My life at pitch fest
While writing a blog about “retirement as an open door,” I decided this August to attend a screenwriters conference in Los Angeles and, despite my extreme reluctance to embarrass myself in public, to pitch my screenplay at the conference “Pitch Fest.” The pitch fest was to consist of sixty to eighty tables staffed with representatives from agencies and production companies. Participants would line up at tables, pitch their scripts for three minutes, receive two minutes of critique, and then move to the next table on their list. A form of speed dating, I called it, in which all your dates are there for the express purpose of giving you criticism. I feared it like I feared sporting a bikini–thirty years after it looked good on me.

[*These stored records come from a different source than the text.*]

DFT results

Task: estimate the PBE result for calcium gold silicide (CaAuSi) (Imm2, #44).
Answer: heat of formation -0.69 eV per atom

Task: estimate the HSE06 result for B2 cesium hydride.
Answer: net spin moment 0.00 Bohr magnetons per atom

Q: What does r²SCAN+rVV10 give for ordered Cs₀.₅K₀.₅CdCl₃ (Fm-3m, #225)?
A: The calculated density is 3.62 g/cm3, the E_hull (compound itself excluded from the hull) is 34 meV atom⁻¹ and the crystal binding energy relative to isolated atoms is 3.03 eV per atom.

Q: What does PBE give for Ni3Ru2Os2O12 (C2/m)?
A: The G is 91 GPa and the Young's modulus is 242 GPa.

I signed up for a pitch workshop on Thursday before the conference proper began. The pitch fest was on Saturday, so I would have an entire day to relax and another day to get a little fluttery. Led by a man in his late thirties, who was funny, brash, and full of razor-sharp advice, the workshop was packed with details about how to create pitches, log lines, and one page “leave behinds.” Among the more general things I learned were that (1.) agents and production companies are interested in who you are and what it would be like to work with you, so don’t be weird. Sometimes, pitch fests are about making a representative fall in love with you rather than with your project. (2.) once a representative expresses interest in your project, stop talking. (3.) do not cry. “There is no crying at pitch fest!”
The leader of the workshop did not think much of scripts about personal transformation: “When I hear the words personal journey, the only thing that comes to mind . . . is no second act!” My script, being based on my memoir, Tasting Home, is about a personal journey, but, once the workshop was over, I signed up to have the leader critique my pitch anyway. He was a no nonsense kind of guy, but he spent 45 minutes on my pitch instead of 30 and didn’t charge me extra. And he completely transformed it. Underneath the tough exterior, he was kindly and so, it would prove, were the representatives to whom I would ultimately pitch my screenplay. Some would appear to be younger than my twenty-nine-year-old daughter. (One of the conference participants looked as if she were still in high school, probably writing one of those lucrative scripts about zombies.)
A veteran of many academic conferences, which are not especially known for cordiality, I was pleasantly surprised by the friendliness of the crowd. When I signed up for the conference, I thought Hollywood, ambition, competition, snootiness! But that wasn’t the case. Women especially introduced themselves and inquired about each other’s work. And the men were friendly too, friendly and not afraid to show their own anxiety. When I came upon a line of five young men at one of the pitch tables, I said “I guess I’ll find a shorter line.” “No” the five young men said. “Stay with us, stay with us!” Far from feeling like an outsider, I felt like a member of a club.
I pitched some five tables. I had not been able to attend the morning session—having developed some nerve-induced digestive issues—so by the time I arrived, three of the tables I had most wanted to visit had closed shop. Still, I felt confident about the pitch, having had an expert rewrite it, and was ready to begin. And what did I do? I cried while pitching my script, cried twice, with the injunction “no crying at pitch fest” ringing in my ears. Was it low blood sugar, late afternoon fatigue, or actually telling the story out loud? I don’t know. But the young people hearing the pitch couldn’t have been more sympathetic. One young man said, “I’d rather you do this than be boring.”
In the end, four of the five tables requested a synopsis, a sign of interest. One woman in her early forties requested the whole script and, months later, the young women with whom I’d shed the most tears asked to see the screenplay as well. I’m writing this before I know the results of these readings. I’m not expecting acceptance or even much interest. I’ve had several sets of notes done on the script since then, and I see there’s still a lot of work to take on. But the door I’d walked through with so much trepidation turned out to have led me to a lot of useful information and, despite some daunting opinions—“personal journey” equals “no second act”–a good deal of encouragement as well. It’s the practice of walking through one door that enables you to try the next.
And, oh, I wasn’t the oldest person there. I watched a man with a long white ponytail disappear into an elevator. “Wait,” I wanted to say. “Let’s talk.”